* _Selected excerpt_:
- - -

This month we read John Saturnall's Feast by Laurence Norfolk. People seemed to have pretty mixed feelings on this one. This was a pretty heavy piece of literature, and many of us had trouble getting into it, and some had a hard time following it...especially during the war scenes. A family tree would have been helpful. Folks feel it picked up when it reached the castle, but it kept shifting gears, and sometimes felt like an altogether different story. That said, it would make a great HBO series.
There were many things we did like about the book. Once hooked, many people enjoyed it. The illustrations were much enjoyed. Loved the quote "A Recipe is but the Promise of a Dish but a Dish is the Measure of its Cook." And the historical events were very well received, such as the king's entrance with all the fanfare, the details about the scullery, and the fascinating descriptions of worship (such as proving devotion by kneeling on pebbles). But it didn't romanticize things, you still got a heartbreaking portrait of Medieval times, mobs and bullies, and the suffering of the poor and the mentally ill.

- - -

* _Questions to answer_:
1. According to the reading group's notes on John Saturnall's Feast, what would have been helpful?
2. From the notes on John Saturnall's Feast, list everything given after the words "the historical events were very well received, such as" in that same sentence.

- - -

Simulation summary

r2SCAN gives V2Fe2Co3 (R3m, #160) a density of states within about 0.2 eV of the Fermi energy of 0.992 states/eV per atom, a spin polarisation in the vicinity of the Fermi level of -31.63 % and a maximum atom-resolved spin moment of 2.922 μ_B. optB86b-vdW+SOC predicts that WCo2Pt (P4/mmm, #123) (remark: doubtful: the average over energy may be far from the value at the Fermi level itself, and can even change the other way) has a density of states within about 0.2 eV of the Fermi energy of 0.928 states/eV per atom. r2SCAN gives La4Pt2Pd2As3P (C2, #5) ((001)-plane biaxial strain: -1%) a distance from As to its farthest first-shell neighbor of 2.528 angstrom and a (001) out-of-plane strain of 0.782 %. r2SCAN gives Ba2MnWO6 (barium manganese tungstate) (I4/mmm, #139) (remark: not the ground state; doubtful: it includes the strain energy of another functional's geometry) a formation energy per atom of -2.82 eV atom⁻¹. PET-OMat-S (machine-learned potential) gives Na2IrF6 (P-31m) (at 2.5 GPa) a cell volume per atom of 13.3 A^3/atom. MACE-MPA-0 (machine-learned potential) predicts that MnPd6Au2 (C2/m) has a modulus of rigidity (Hill average) of 46.91 GPa, a VRH Young's modulus of 126.7 GPa, a polycrystalline Poisson's ratio ν (Hill average) of 0.350, a polycrystalline longitudinal elastic wave velocity v_l of 4.029 km s⁻¹, a transverse elastic wave velocity in the polycrystal of 1.933 km s⁻¹ and a Θ_D (elastic) of 256.9 K. r2SCAN gives Cr6FeCoB4 (Amm2, #38) ((001)-plane biaxial strain: -1.6%) a cell volume per atom of 8.8 A^3/atom. PET-MAD-S 1.6 (machine-learned potential) predicts that MgRuAl (Amm2, #38) has a bulk modulus B_0 of 117 GPa. OFR2 predicts that L12 Fe3Pt (Pm-3m, #221) ((111)-plane biaxial strain: -0.5%) has a calculated band gap of 0.00 eV. SevenNet-l3i5 (machine-learned potential) gives HfTiNi2Si2 (Amm2, #38) (remark: doubtful: it relaxed to a cell whose proportions differ from the given one's by over 8%) a formation energy per atom of -0.48 eV atom⁻¹. WC predicts that Mn12Si5 (R32, #155) has a magnetization M of 1.64 μB/atom. PET-OMat-S (machine-learned potential) gives KReBr6 (R-3) (-2% biaxial strain in the (0001) plane) an E(ε) − E(0) of 1.306 meV atom⁻¹ and a half-trace of the in-plane stress tensor (compression negative) of -0.305 GPa. revTPSS predicts that SrMoPO2 (P4/mmm, #123) has a density of states within about 0.2 eV of the Fermi energy of 0.324 states/eV per atom. r2SCAN+rVV10 gives PbCdSe2 (Pmmn, #59) (remark: without LO-TO splitting) a highest phonon wavenumber at q = 0 (without LO–TO splitting) of 203 cm^-1. LDA (VWN) predicts that YLu5Ru4Ni2 (I4/mmm) has a density of states within about 0.4 eV of the Fermi energy of 0.579 states/eV per atom. PBEsol gives B2 AgSc ((001)-plane biaxial strain: -1%) a density of states within about 0.2 eV of the Fermi energy of 0.861 states/eV per atom, a Fermi-surface average of v_F of 4.317 10⁵ m/s, an E(ε) − E(0) of 0.432 meV atom⁻¹ and a half-trace of the in-plane stress tensor (compression negative) of -0.575 GPa. r2SCAN gives Cu2ZnGeS2Te2 (C2, #5) ((001)-plane biaxial strain: +1.2%) a calculated band gap of 0.31 eV. PET-OMat-S (machine-learned potential) predicts that NiRhCu6 (P4/mmm) has a lowest zone-center optical phonon frequency (negative if imaginary) of 109.4 cm^-1. LDA+SOC gives TaP2 (tantalum diphosphide) (P6/mmm, #191) a density of states within about 0.2 eV of the Fermi energy of 0.661 states/eV per atom and a Fermi-surface average of v_F of 6.528 10⁵ m/s. HSE06 gives LiCdInSe3 (Cm, #8) ((010)-plane biaxial strain: +1%) a cell volume per atom of 27.5 A^3/atom. PET-OMat-S (machine-learned potential) gives Cs2PuCl6 (dicesium hexachloroplutonate) (P-3m1, #164) a cell volume per atom of 35.2 A^3/atom. In the lab, Cs2PuCl6 (P-3m1) shows a volume of 32.26 Å³/atom (diffraction). SOGGA predicts that HfZr2CoNi2Al3 (Amm2, #38) ((001)-plane biaxial strain: +1%) has a density of states within about 0.2 eV of the Fermi energy of 0.707 states/eV per atom, an E(ε) − E(0) of 2.047 meV atom⁻¹ and a half-trace of the in-plane stress tensor (compression negative) of 2.250 GPa. AM05 predicts that LiCu2TaSeS3 (Ima2, #46) (remark: doubtful: it includes the strain energy of another functional's geometry) has a total energy with respect to the Cm-ordered phase of 1.665 meV atom⁻¹. r2SCAN+D3(BJ) predicts that Ta6Te3S (Amm2, #38) has a cell volume per atom of 21.4 A^3/atom. HSE06+D3(BJ) gives PtTaS2Te2 (P3m1, #156) (remark: doubtful: it includes the strain energy of another functional's geometry) a formation energy per atom of -0.54 eV atom⁻¹. SevenNet-0 (machine-learned potential) gives Ag2InGaSe4 (P-3m1) an elastic modulus C11 of 47.03 GPa, an elastic modulus C12 of 31.59 GPa, an elastic modulus C13 of 33.24 GPa, an elastic modulus C33 of 168.6 GPa and an elastic modulus C44 of -3.26 GPa. r2SCAN+SOC predicts that Ta2Si (ditantalum silicide) (I4/mcm, #140) (+2.4% uniaxial strain parallel to [110]) has a density of states within about 0.2 eV of the Fermi energy of 0.418 states/eV per atom, an E(ε) − E(0) of 9.623 meV atom⁻¹ and a uniaxial normal stress (compression negative) of 7.883 GPa. r2SCAN+D3(BJ) gives Al2InGaSe2S2 (Cm, #8) (Cm atomic arrangement with 67% mixed pairs) a formation energy per atom of -0.79 eV atom⁻¹. rVV10 gives TaSn3SSe7 (P3m1) a bulk modulus B_0 of 36 GPa. N12 gives TiNiCo6 (P4/mmm, #123) (P4/mmm atomic arrangement with 67% mixed pairs) (remark: doubtful: it includes the strain energy of another functional's geometry) a total energy with respect to the Fm-3m-ordered phase of -10.38 meV atom⁻¹. PET-OMat-S (machine-learned potential) predicts that Al2B2PAs3 (Cm, #8) has a modulus of rigidity (Hill average) of 55.71 GPa, a VRH Young's modulus of 139.4 GPa, a polycrystalline Poisson's ratio ν (Hill average) of 0.251, an empirical Vickers hardness estimate of 8.413 GPa, a polycrystalline longitudinal elastic wave velocity v_l of 6.600 km s⁻¹ and a transverse elastic wave velocity in the polycrystal of 3.804 km s⁻¹. r2SCAN+D3(BJ) predicts that CFN (Imm2, #44) (remark: doubtful) has a m_h* (harmonic average over directions) of 4.133 m_0.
L10 NiFe (P4/mmm), substitutional Pb impurity at the Ni site (Pb_Ni), 1/16 substitution; r2SCAN+rVV10; density of states within about 0.4 eV of the Fermi level 0.605 states/eV per atom; spin polarisation near the Fermi level -51.35 %; largest spin moment on one atom 2.953 μB
In2Ga2P3As (P3m1); r2SCAN+D3(BJ); theoretical smallest direct gap 0.601 eV
Pd5Zn2Si (Pbam), (100) surface, 10.7 Å film; PET-OMAD-S (machine-learned potential); surface energy 1.56 J/m2
In3 Ir1 Rh1 Ti3 (P3), substitutional Ru impurity at the Rh site (Ru_Rh), 1/6 substitution; DFT (r2SCAN); substitution energy 0.40 eV
In2 O1 Sc4 (I4/mmm), neutral In antisite on the Sc site (In_Sc) (10-fold site), calculated in a cell of 35 atoms; hybrid DFT (HSE06); density of states within about 0.4 eV of the Fermi level 0.274 states/eV per atom
Fe4Ni5 (I4/mmm), (100) surface, 3.8 Å film; DFT (r2SCAN); surface energy 2.54 J/m2
Ca2 O5 S1 Ti2 (Fmm2); DFT (PBEsol) (remark: doubtful); mean electron mass 1.84 m_e
Mg1 Pb4 S2 Se3 (R3m), (11-20) facet, d_slab = 6.2 Å; HISS+SOC (remark: doubtful: the cells may differ in a second way, such as a distortion that only some of them made, so their differences needn't come from the stated change); electron affinity 4.23 eV
NiSb2O6 (P42/mnm), (100) surface, 9.3 Å film; HISS; ionization energy 9.43 eV
Ni1 O4 W1 (P2_1/c), (001) facet, d_slab = 10.0 Å; hybrid DFT (HSE06); largest spin moment on one atom 1.727 μB
Cu1 Pd3 Se6 (R3), substitutional Cl impurity at the Se site (Cl_Se) (site 1 of 2), 1/24 substitution; optB88-vdW; density of states within about 0.4 eV of the Fermi level 0.468 states/eV per atom
C3 N5 Nb5 V3 (P3m1); WC; energy of formation -1.04 eV/atom
Au3 Cu1 Ir2 Ni10 (Pmmm); SevenNet-l3i5 (machine-learned potential); energy of formation 0.14 eV/atom
Mo3 Nb1 (Fm-3m), (110) facet, d_slab = 11.2 Å; r2SCAN+D3(BJ)-ATM (remark: doubtful); density of states within about 0.2 eV of the Fermi level 0.707 states/eV per atom
Fe3Ge (Pm-3m), (111) surface, 4.2 Å film; PET-OMat-S (machine-learned potential); surface energy 1.58 J/m2
Al2 Ge1 S1 (I-42d), (110) facet, d_slab = 9.9 Å; DFT (PBEsol); surface energy 0.70 J/m2
Ag1 Al6 Cu1 Ni2 (P3m1), neutral Al-site vacancy (V_Al) (next to 1 Ag, 6 Al and 4 Ni), calculated in a cell of 40 atoms; DFT (r2SCAN); density of states within about 0.4 eV of the Fermi level 0.209 states/eV per atom
Au3 Hf3 Ir2 (P-62m), substitutional Pd impurity at the Au site (Pd_Au), 1/9 substitution; DFT (PBEsol); substitution energy -0.18 eV
Ba2PtNi (R3m), (11-20) surface, 6.5 Å film; DFT (LDA); density of states within about 0.2 eV of the Fermi level 0.903 states/eV per atom
Ga1 In6 N8 Sc1 (C2/m), neutral Ga antisite on the In site (Ga_In) (site 2 of 3), 32-atom supercell, referenced to the pure elements; AM05 (remark: doubtful: it includes the strain energy of another functional's geometry); defect formation energy -0.35 eV
Ge1 Si2 Ti6 (P31m), neutral Ti-site vacancy (V_Ti) (4-fold site), calculated in a cell of 54 atoms; DFT (r2SCAN); mean outward shift of the defect site's first shell of neighbours -0.201 Å; largest shift of a host atom 0.361 Å
Ga1 Nb6 Pd1 (Pm-3); DFT (r2SCAN); density of states within about 0.4 eV of the Fermi level 1.181 states/eV per atom
ordered Mg0.4Cd0.6Te (I-4m2), (100) facet, d_slab = 9.2 Å; HLE17; theoretical smallest direct gap 2.412 eV; vs measured: Mg0.4Cd0.6Te (alloy, F-43m): band gap 2.35 eV (film, 5 K)
Mo2 Ta1 Ti2 (R-3m); EAM (force field); bulk modulus 165 GPa
Al2 Hf1 Ti2 (P4/mbm), (100) facet, d_slab = 11.1 Å; r2SCAN+SOC; theoretical band gap 0.00 eV
Fe1 Ir4 Ru1 (Pmmm), neutral Ru-site vacancy (V_Ru), 36-atom supercell, referenced to the pure elements; DFT (r2SCAN); defect formation energy 2.11 eV
Al8 Co1 Hf2 (Cmmm), substitutional Pb impurity at the Al site (Pb_Al) (site 1 of 3), 1/24 substitution; r2SCAN+rVV10; density of states within about 0.4 eV of the Fermi level 0.352 states/eV per atom
gamma′-Ni3Al (Pm-3m), Fe substituting for Ni, 1 in 24; DFT (PBEsol); density of states within about 0.4 eV of the Fermi level 0.903 states/eV per atom; spin polarisation near the Fermi level -25.44 %; net spin moment of the cell 7.822 μB; largest spin moment on one atom 2.632 μB
Mg1 Pd9 Ti2 (P4/mmm), neutral Pd antisite on the Mg site (Pd_Mg), 48-atom supercell, referenced to the pure elements; DFT (PBEsol) (remark: doubtful); defect formation energy 2.00 eV
Al5 As5 Ga1 P1 (Pmm2), neutral As-site vacancy (V_As) (site 3 of 5), calculated in a cell of 24 atoms; DFT (r2SCAN); mean outward shift of the defect site's first shell of neighbours -0.150 Å; largest shift of a host atom 0.874 Å
Ge1 Mn1 Sc1 (I4/mmm), (001) facet, d_slab = 20.1 Å; DFT (LDA); net moment 0.45 μB/atom
Pt3 Rh1 V2 (Pmm2); hybrid DFT (HSE06); theoretical band gap 0.00 eV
First-principles data

Compound	Space group	Case	Functional	Remark	Result	experiment
orthorhombic Ag3AsS4 (110) surface	Pmn2_1	outermost layer Ag, subsurface S, from the bulk band edges	DFT-HSE06	-	ionization potential (IP) 6.08 eV	-
monoclinic CuAuSe4	P2_1/m	point defect F_Se, site 2e at 0.65 0.25 0.07	DFT-HSE06	-	(+/0) level relative to the valence band maximum 0.47 eV; (+/0) level's depth below the conduction band minimum 0.02 eV	-
cubic BN	-	nearest-neighbor V_B–H_i pair	DFT-r2SCAN	-	(+/0) level relative to the valence band maximum -0.15 eV; (0/−) level relative to the valence band maximum 1.42 eV; (−/2−) level relative to the valence band maximum 2.10 eV	-
orthorhombic HgBeS2	Pna2_1	point defect Al_Be	DD-RSH-CAM	-	(+/0) level relative to the valence band maximum 2.93 eV; (+/0) level's depth below the conduction band minimum 0.02 eV	-
tetragonal B2AsP	P-4m2	point defect V_As	r2SCAN with HSE06 band edges	further charges may be stable	zero-phonon line for electron capture in charge state +1 0.99 eV; E_rel (e⁻ capture at q = +1) 0.07 eV; peak photon energy emitted if electron capture by the +1 charge state is radiative 0.93 eV; luminescence band width at 300 K for capture of an electron by the defect with charge +1 0.14 eV	-
ZnCN2	I-42d	Al on Zn's site	r2SCAN with HSE06 band edges	further charges may be stable	number of unpaired electrons (q = +1) 0.00; number of unpaired electrons (q = 0) 1; number of unpaired electrons (q = -1) 0.00; number of unpaired electrons (q = -3) 0.00	-
rock-salt VN	Fm-3m	dilute Co solute	DFT-r2SCAN	it replaces V	solution energy referenced to the solute chemical potential at saturation 1.51 eV; solute-induced volume change -1.0 Å³ per solute atom; solute magnetic moment 2.0 Bohr magnetons	-
monoclinic HfO2	P21/c	C on O's site next to W on Hf's site	DFT-HSE06	C_O–W_Hf can rearrange into a lower defect	pairing energy for (C_O–W_Hf)²⁺ from C_O⁺ + W_Hf⁺ (positive means attraction) 1.76 eV; pairing energy for (C_O–W_Hf)⁰ from C_O⁻ + W_Hf⁺ (positive means attraction) 3.24 eV; pairing energy for (C_O–W_Hf)⁻ from C_O²⁻ + W_Hf⁺ (positive means attraction) 2.00 eV; pairing energy for (C_O–W_Hf)²⁻ from C_O²⁻ + W_Hf⁰ (positive means attraction) 0.47 eV; pairing energy for (C_O–W_Hf)³⁻ from C_O²⁻ + W_Hf⁻ (positive means attraction) -0.18 eV	-
PaCl4	I41/amd	neutral Cl vacancy, Cl-rich	r2SCAN+rVV10	-	unrelaxed formation energy E_f 3.98 eV	-
MgIn2SnAs4	I-42m	interstitial H	DFT-HSE06	-	(+/0) level relative to the valence band maximum 0.92 eV; (+/0) level's depth below the conduction band minimum 0.00 eV	-
monoclinic La8Cu7O19	C2/c	-	DFT-r2SCAN	-	hull distance 31 meV atom⁻¹; cohesive energy 5.79 eV per atom; mass per unit volume 6.97 g/cc	-
rhombohedral Sb2TeSe2 (0001) surface	R-3m	outermost layer Se, subsurface Sb, from the bulk band edges	DFT-HSE06	-	electron affinity χ 4.68 eV	-
Ag3AuSe2	I4132	self-trapped electron	DFT-r2SCAN	no self-trapped carrier was found	EST 0.00 eV	-
zinc-blende GaSb	F-43m	Sb on Ga's site	r2SCAN+rVV10 with HSE06 band edges	-	(2+/+) level relative to the valence band maximum 0.25 eV; (2+/+) level's depth below the conduction band minimum 0.62 eV; (+/0) level relative to the valence band maximum 0.71 eV; (+/0) level's depth below the conduction band minimum 0.17 eV	-
BaPd2As2	P4/mmm	(100) surface, ending in BaPd over PdAs2 and, on the other side, ending in PdAs2 over BaPd	DFT-r2SCAN	-	surface energy γ̄ (mean of top and bottom surfaces) 1.13 J/m²; mean tensile surface stress averaged over in-plane directions 0.4 N/m	-
tetragonal YB2C2 (101) surface	P4/mbm	outermost layer Y, subsurface BC and, on the other side, outermost layer BC, subsurface BC	DFT-r2SCAN	-	surface energy γ̄ (mean of top and bottom surfaces) 1.91 J/m²; mean tensile surface stress averaged over in-plane directions 1.5 N/m	-
cubic ordered Mg0.25Zn0.75Se	P-43m	point defect N_Se	r2SCAN with HSE06 band edges	further charges may be stable	luminescence band width at 300 K for capture of an electron by the defect with charge 0 0.47 eV	-
orthorhombic Co2(SeO3)F2 (010) surface	Pnma	outermost layer F, subsurface Co, from the bulk band edges	r2SCAN+U	-	ionization potential (IP) 6.79 eV	-
tetragonal ZrP2S8 (001) surface	P-4n2	outermost layer a half-occupied layer of S, subsurface P, from the bulk band edges	r2SCAN+rVV10	-	electron affinity χ 4.54 eV	-
monoclinic MgHg2Te3	Cc	point defect V_Te, site 4a at 0.37 0.08 0.13, in the growth that favours it most	r2SCAN+rVV10 with HSE06 band edges	further charges may be stable	E_form (EF at midgap) 1.38 eV	-
fluorite CaF2	-	nearest-neighbor V_Ca–V_Ca pair	DFT-HSE06	v_Ca–v_Ca(-3) may not be converged; v_Ca–v_Ca(-4) may not be converged	(3−/4−) level relative to the valence band maximum 3.64 eV; (3−/4−) level's depth below the conduction band minimum 5.81 eV	-
cubic RhPSe	P2_13	point defect Br_Se, in the growth that favours it most	r2SCAN with HSE06 band edges	further charges may be stable	formation energy E_f of the defect with charge +1 for a Fermi level at the top of the valence band 0.82 eV; formation energy E_f of the defect with charge 0 for a Fermi level at the top of the valence band 2.66 eV	-
MgZnSe2	Pmc21	Al on Mg's site, in the growth that favours it most	r2SCAN+rVV10 with HSE06 band edges	-	E_form (EF at midgap) -0.36 eV	-
tetragonal Pd5SnSi (101) surface	P4/mmm	outermost layer a half-occupied layer of Pd, subsurface Pd and Pd	DFT-r2SCAN	-	mean in-plane tensile surface stress 1.7 N/m	-
bixbyite In2O3 (110) surface	-	outermost layer In, subsurface 3 O, from the bulk band edges	DFT-HSE06	-	ionization potential (IP) 6.96 eV	In2O3 (Ia-3): ionisation energy 8.15 eV
calcite-type FeBO3 (10-14) surface	R-3c	outermost layer O, subsurface FeBO, from the bulk band edges	DFT-HSE06	-	ionization potential (IP) 8.58 eV	-
tetragonal ZrPtZn5 (100) surface	P4/mmm	outermost layer a half-occupied layer of Zn, subsurface ZrPtZn2	DFT-r2SCAN	-	electron work function 4.08 eV	-
tetragonal Ho2SbO2 (101) surface	I4/mmm	outermost layer a half-occupied layer of Sb, subsurface O	DFT-r2SCAN	-	outward relaxation of surface Sb atoms relative to the slab center -0.66 Å	-
Rh0.25Pd0.75Te	P6_3/mmc	substitutionally disordered alloy	DFT-r2SCAN	-	formation energy -0.35 eV per atom	-
alpha-VIr	Cmmm	(100) surface, ending in V over V	DFT-r2SCAN	-	electron work function 3.97 eV	-
hexagonal La2O3	P-3m1	(10-10) surface, ending in half a plane of O over LaO, from the bulk band edges	DFT-r2SCAN	-	electron affinity χ 0.70 eV	La2O3 (P-3m1): electron affinity 1.9 eV
Ga2O3	-	F_i migration, β-phase, +1 charge state	RPA+ on r2SCAN's orbitals	The lowest form's or the saddle's largest moves, in the smaller cell and then in HSE06, add up to over 0.8 Å, so HSE06's value is less sure; At the highest saddle the closed shell isn't the lowest electronic state; this method missed its lab check	migration energy along the [0 1 0] direction 1.41 eV	-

Computed values

GGA-PBEsol run on Li2TaNbO6 in R3 (remark: doubtful) finished: average electron effective mass = 1.22 m_e
PBE+D3 run on hexagonal Be₃La₂P₄ in #187 finished: E_form = -0.59 eV atom⁻¹
HSE06@PBE run on 2H-SiC finished: computed energy gap = 3.20 eV [experiment: band gap = 3.2 eV (2H)]
HSE06@PBE run on tetragonal CdSnO₂ in #99 finished: computed minimum vertical band gap = 1.435 eV
GGA-PBEsol run on tetragonal Mg₂ZnO₃ in #139, under uniaxial strain of -1.6% in the [100] direction finished: lattice parameter c = 12.75 Å, crystallographic density Dx = 4.769 g/cc, avg. NN distance rNN = 2.104 Å, shortest O–neighbor distance in the first coordination shell = 2.104 Å, longest O bond length in the first coordination shell = 2.145 Å, mean transverse strain ε_trans = 0.374 %
PBE+D3(BJ) run on monoclinic ordered PtS₀.₅Se₁.₅ in #11, under uniaxial strain of -1.5% in the [001] direction finished: longest Pt bond length in the first coordination shell = 2.524 Å, mean transverse strain ε_trans = 0.623 %
r²SCAN run on rocksalt GaN in #225, under uniaxial strain of +0.8% in the [111] direction finished: average electron effective mass = 0.24 m_e [experiment: unstrained GaN (wurtzite, P63mc): electron mass = 0.2 m_e (at band edge)]
PBE+U run on monoclinic Mn₂TeO₄ in #14 finished: mean atomic volume = 15.4 Å3/atom
Buckingham (force field) run on rutile TiO₂ in #136, +1.5% equibiaxial strain in (001) (remark: without LO-TO splitting) finished: maximum zone-center phonon frequency (no LO-TO splitting) = 827 cm-1 [experiment: unstrained TiO2 (rutile, P42/mnm): highest zone-centre phonon = 826 cm⁻¹ (Raman-active B2g mode)]
GGA-PBEsol run on LiPb2C4 in Amm2 (remark: doubtful: it includes the strain energy of another functional's geometry) finished: E_form = 0.75 eV atom⁻¹
GGA-PBE run on orthorhombic ordered W₀.₅Mo₀.₅ in #65, +2% biaxial strain in (010), no Poisson relaxation finished: min. optical phonon freq. at Γ (imag. as negative) = 119.7 cm-1
GGA-PBE run on monoclinic TiMoGe₂Si₂ in #5 finished: crystallographic density Dx = 6.448 g/cc, avg. NN distance rNN = 2.564 Å, unit cell dimension a = 4.810 Å, cell length b = 8.506 Å, lattice parameter c = 4.957 Å, cell angle beta (conventional cell) = 118.7 deg
r²SCAN run on monoclinic Si₄CSn₃ in #6, under uniaxial strain of +1% in the [010] direction finished: unit cell dimension a = 5.634 Å, cell length b = 3.908 Å, lattice parameter c = 8.021 Å, crystallographic density Dx = 4.518 g/cc, avg. NN distance rNN = 2.242 Å, shortest Sn–neighbor distance in the first coordination shell = 2.273 Å
GGA-PBEsol run on SrBi2O6 in P-31m, -3% uniaxial strain along [0001] finished: mean atomic volume = 15.7 Å3/atom [experiment: unstrained SrBi2O6 (P-31m): volume = 15.77 Å³/atom (diffraction)]
r²SCAN+D4 run on Mg3SSe2 in P-6m2 (remark: doubtful: it includes the strain energy of another functional's geometry) finished: E_form = -1.48 eV atom⁻¹
GGA-PBEsol run on monoclinic Y₃Ir₂Ga₂Sb₂ in #12, under uniaxial strain of +1.5% in the [001] direction finished: longest Ga bond length in the first coordination shell = 2.524 Å, mean transverse strain ε_trans = -0.491 %
r²SCAN run on orthorhombic ordered Sc₀.₅In₀.₅N in #65 (remark: doubtful) finished: reciprocal of the direction-averaged inverse hole effective mass = 0.679 m_e
GGA-PBEsol run on trigonal Li₂TaO₂ in #164 finished: DOS within ~0.2 eV of EF = 0.176 states/eV per atom
GGA-PBEsol run on cubic Ru₃Si in #225, using the Fe₃Si cell parameters finished: avg. NN distance rNN = 2.395 Å, average distance from the Ru site to its 8 nearest neighbors = 2.395 Å
GGA-PBEsol run on HgSTe4 in Pmmn (remark: doubtful) finished: DOS within ~0.4 eV of EF = 0.638 states/eV per atom
GGA-PBEsol run on MoSSe, atomically thin sheet finished: computed minimum vertical band gap = 1.682 eV
PET-OMat-S (machine-learned potential) run on rhombohedral InGaO₃ in #155, +2.4% biaxial strain in (0001), no Poisson relaxation finished: strain energy = 17.00 meV/atom, avg. in-plane stress (+ = tension) = 9.206 GPa
PET-OMat-S+D3(BJ) (machine-learned potential) run on In4GaAlSb6 in Cm finished: min. optical phonon freq. at Γ (imag. as negative) = 26.15 cm-1
GGA-PBEsol run on orthorhombic CuPd₅P₂As₂ in #42 finished: longest Cu bond length in the first coordination shell = 2.826 Å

- - -

* _Answers by item number_:
1. A family tree.

2.
- The king's entrance with all the fanfare
- The details about the scullery
- The fascinating descriptions of worship (such as proving devotion by kneeling on pebbles)